Tuesday, September 30, 2014

Sexism: The Archaic 50's


Repression. Pain. Anguish. The screams of the forgotten bellow amidst the lines’s of Syliva Plath’s poem “Daddy.” Plath depicts the totalitarian conformity of femininity throughout her work. Her father figure was simply that; a figure. A statue of manhood in command of his home. She recalls “so I never could tell where you put your foot, your root, I never could talk to you. The tongue stuck in my jaw”(Plath). Plath feared her loathsome father. He did not respect her as a person. She was controlled by the pressures of societal expectations. Her depiction of the dominance over femininity is quite accurate and enlightening. In no way is her portrayal offensive in regard to her mention of the Nazi Regime. It was simply a metaphor of epic proportions. She so desired to depict the fallacy of the prominence of man. All must be equal. All must be free. 

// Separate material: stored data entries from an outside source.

First-principles data

## amorphous SiO$_2$ surface with an OH density of 4.1 nm⁻², tricarbonyl(1,3-cyclohexadiene)ruthenium adsorbed on a full inhibitor layer of trimethoxy(propyl)silane (bound by Si(nPr)(OMe)3 + H* → SiC5H13O2* + CH4O; 2.8 per nm²), 1.45 nm² supercell
transition-state theory on ωB97M-V//r2SCAN+rVV10 results
remark: not checked against measurements; one patch of a glass that a learned potential made; the slab has a lower form; with estimated vibrations
log10 of the molecular desorption rate constant in s⁻¹ at 150 °C: 11.5
log10 of the molecular desorption rate constant in s⁻¹ at 250 °C: 12.8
Calculated properties

Q: What does GGA-PBE give for CaCSe3 in R-3c (remark: doubtful: it includes the strain energy of another functional's geometry)?
A: The enthalpy of formation is -0.34 eV per atom.

Q: What does PET-OMat-S (machine-learned potential) give for ZrPt3 in P6_3/mmc?
A: The enthalpy of formation is -1.05 eV per atom.

Q: What does MACE-MPA-0 (machine-learned potential) give for WMo3N4 in P-6m2?
A: The enthalpy of formation is -0.37 eV per atom.

Q: What does r2SCAN meta-GGA give for Ba2BeN2 in I4/mmm (remark: doubtful)?
A: The enthalpy of formation is -0.91 eV per atom.

Task: estimate the GGA-PBEsol result for B2NP in P-4m2.
Answer: enthalpy of formation -0.38 eV per atom

Task: estimate the PET-MAD-S 1.6 (machine-learned potential) result for Ti2NbTaN4 in Cmmm.
Answer: enthalpy of formation -1.55 eV per atom

Q: What does GGA-PBEsol give for NbZr2CN2 in I4mm?
A: The enthalpy of formation is -1.41 eV per atom.

Task: estimate the r2SCAN meta-GGA result for LiAlGe in P4/nmm.
Answer: enthalpy of formation -0.28 eV per atom

Task: estimate the PET-MAD-S 1.6 (machine-learned potential) result for perovskite Sc3AlN.
Answer: enthalpy of formation -1.23 eV per atom

Q: What does r2SCAN meta-GGA give for anatase TiO2?
A: The enthalpy of formation is -3.37 eV per atom.
Measurements on it find a formation enthalpy of -941.4 kJ/mol (anatase, 298 K).

Q: What does PET-OMAD-S (machine-learned potential) give for YAgSb2 in P4/nmm?
A: The enthalpy of formation is -0.68 eV per atom.

Task: estimate the GGA-PBEsol result for La4PSe3 in Pm-3m.
Answer: enthalpy of formation -1.95 eV per atom

Q: What does PBE+D3(BJ) give for CaSi2Ge2 in P-3m1?
A: The enthalpy of formation is -0.15 eV per atom.

Q: What does GGA-PBEsol give for AgCu2Sb in P-6m2?
A: The enthalpy of formation is 0.19 eV per atom.

Q: What does PET-OMAD-S (machine-learned potential) give for CsRb3Br4 in Pm-3m?
A: The enthalpy of formation is -1.85 eV per atom.

Q: What does optB88-vdW give for LaAgAl2 in P4/nmm?
A: The enthalpy of formation is -0.23 eV per atom.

DFT results

With HSE12s, we obtain for AlSc₆N₇ in Immm (remark: without LO-TO splitting) a highest zone-center phonon of 752 cm⁻¹.
With DFT (PBEsol), we obtain for Ga₂Ti₆C in P-62m (remark: without LO-TO splitting) a highest zone-center phonon of 578 cm⁻¹.
With GAM, we obtain for ordered In₁.₅Ga₀.₅NAs in Cm (remark: without LO-TO splitting) a highest zone-center phonon of 466 cm⁻¹.
With hybrid DFT (HSE06), we obtain for NiSi₂P₃ in Imm2 (remark: without LO-TO splitting) a highest zone-center phonon of 536 cm⁻¹.
Calculations on Zr3Si4C7 in R3m with hybrid DFT (HSE06) (remark: without LO-TO splitting) yield a highest zone-center phonon of 875 cm⁻¹.
Calculations on SiH3Br in Cmc21 (at 1 GPa) with r2SCAN+D3(BJ) (remark: without LO-TO splitting) yield a highest zone-center phonon of 2316 cm⁻¹.
With HISS, we obtain for AuRh in P-6m2 (on the lattice of IrRh) (remark: without LO-TO splitting) a highest zone-center phonon of 283 cm⁻¹.
Calculations on Au₂BaSiTe₃Se in P1 (under uniaxial strain of -1.6% in the [100] direction) with DFT (r2SCAN) (remark: without LO-TO splitting) yield a highest zone-center phonon of 386 cm⁻¹.
Calculations on AuAl3P4 in P3m1 with GFN1-xTB (tight binding) (remark: without LO-TO splitting) yield a highest zone-center phonon of 427 cm⁻¹.
Calculations on ZrBaO₃ in I4/mcm ((001) in-plane biaxial strain of +3%) with DFT (PBEsol) (remark: without LO-TO splitting) yield a highest zone-center phonon of 769 cm⁻¹. In experiments on unstrained ZrBaO3 (cubic perovskite, Pm-3m), the highest zone-centre phonon is 516 cm⁻¹ (single crystal, infrared reflectivity with Kramers-Kronig analysis).
Calculations on BiIn₄Sb₃ in P-43m (under uniaxial strain of +1.6% in the [001] direction) with DFT (r2SCAN) (remark: without LO-TO splitting) yield a highest zone-center phonon of 167 cm⁻¹.
With DFT (r2SCAN), we obtain for LiSrP in P4/nmm (remark: without LO-TO splitting) a highest zone-center phonon of 412 cm⁻¹.
With PET-OMAD-S+D3(BJ) (machine-learned potential), we obtain for V₆Pb₂BaO₁₈ in C2 (remark: without LO-TO splitting) a highest zone-center phonon of 962 cm⁻¹.
Calculations on ordered Rh₂NiAl₀.₅In₂.₅ in I4/mmm with DFT (r2SCAN) (remark: without LO-TO splitting) yield a highest zone-center phonon of 256 cm⁻¹.
Calculations on Hf3ZrCN3 in Pm-3m (+0.8% biaxial strain in the (110) plane) with DFT (r2SCAN) (remark: without LO-TO splitting) yield a highest zone-center phonon of 564 cm⁻¹.
With CHGNet 0.3.0 (machine-learned potential), we obtain for In₇PAs₆ in R3m (under an applied pressure of 4 GPa) (remark: doubtful: it relaxed to a cell whose proportions differ from the given one's by over 8%; without LO-TO splitting) a highest zone-center phonon of 270 cm⁻¹.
Simulation summary

Calculations on neutral magnesium on the cadmium site (site 1 of 2) in MgCd2Zn3Se6 (space group P3m1) (supercell size: 36 atoms, reference: pure elements) with r²SCAN yield an E_form of -1.50 eV. With r²SCAN+D4, we obtain for a neutral oxygen vacancy (site 3 of 4) in CuZn2P2O8 (space group P-1) (supercell size: 26 atoms, reference: pure elements) (remark: doubtful: it includes the strain energy of another functional's geometry) an E_form of 4.96 eV. With MACE-MPA-0 (machine-learned potential), we obtain for the neutral phosphorus self-interstitial in InGa3Al2P6 (space group C2) (supercell size: 36 atoms, reference: pure elements) an E_form of 2.42 eV. With HSE06, we obtain for neutral helium in an interstitial position in Nb2Ni2GeSi (space group P4mm) (supercell size: 24 atoms, reference: pure elements) (remark: doubtful: it includes the strain energy of another functional's geometry) an E_form of 4.07 eV. With r²SCAN, we obtain for a neutral Cr-on-Ti antisite in Cr2TiO4 (space group Fddd) (28-atom cell, from the pure elements) an E_form of 3.75 eV. With N12, we obtain for a neutral Cs vacancy in CsBeBr3 (space group R3m) (35-atom cell, from the pure elements) (remark: doubtful: it includes the strain energy of another functional's geometry) an E_form of 4.66 eV. Calculations on neutral tellurium on the phosphorus site in UPTe (space group I4/mmm) (supercell size: 30 atoms, reference: pure elements) with r²SCAN (remark: doubtful: it includes the strain energy of another functional's geometry) yield an E_form of -0.39 eV. With GGA-PBEsol, we obtain for a neutral Kr interstitial in IrAl5 (space group I4/mcm) (24-atom cell, Ir-rich) an E_form of 5.86 eV.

First-principles data

HSE06@PBE run on SnZrF₆, sheet finished: computed band gap = 6.48 eV
PBEsol run on Mn₂NiSi [F4̄3m], same cell size and shape as Mn₂RuSi finished: density of states within about 0.2 eV of the Fermi level = 0.953 states/eV per atom, mean Fermi velocity = 1.352 10⁵ m/s, spin polarisation near the Fermi level = 45.03 %, largest spin moment on one atom = 2.718 μB
PBE run on Hg₂BiBr [R3̄m], at a pressure of 6 GPa finished: density of states within about 0.2 eV of the Fermi level = 0.442 states/eV per atom, mean Fermi velocity = 6.781 10⁵ m/s
r2SCAN run on CoWP [Pnma], applied [010]–[001] shear of +3.6% finished: density of states within about 0.4 eV of the Fermi level = 0.558 states/eV per atom, energy relative to the unstrained cell = 6.085 meV/atom, shear stress = 4.476 GPa
PBEsol run on rock-salt yttrium monoselenide [Fm3̄m] finished: density of states within about 0.2 eV of the Fermi level = 0.492 states/eV per atom, mean Fermi velocity = 8.541 10⁵ m/s, Drude plasma energy (mean over directions) = 6.527 eV, resistivity times mean free path, ρλ (mean over directions) = 10.52 10⁻¹⁶ Ω m²
HSE06 run on AlCu₂InO₄ [P3̄m1], under biaxial strain of -2.4% in the (0001) plane, other dimensions fixed finished: computed smallest direct gap = 3.474 eV
PBE+D3 run on B2Al2Sb3As [R3m] finished: computed band gap = 0.00 eV
PBEsol run on Cu₂Co₂AsSb [P4mm], uniaxial [110] strain of +0.75% finished: magnetic moment = 0.01 μB/atom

Computed values

Q: What does ωB97X-D3(BJ) give for gaseous NbF3Cl2⁻ (doublet, anion of: dichlorotrifluoroniobium)?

Syliva Plath not only depicts the injustice of the American man, but also his sinful nature. After being married and separated, Plath writes “the vampire who said he was you and drank my blood for a year, seven years, if you want to know. Daddy, you can lie back now. There’s a stake in your fat black heart”(Plath). Men not only desired unparalleled control, but also indulged in gluttony. Man held the reign guiding the government into the bowels of sexism and subjugation. He desired to “feed” off the woman. Take all she could give for his own. Plath’s illusion of the vampiric, parasitic nature of man simply evokes a necessity for change in regiment. Was Plath just in her metaphor of the Nazi Regime? Does she accurately depict the nature of society during her exploration into the fallacy of the male role?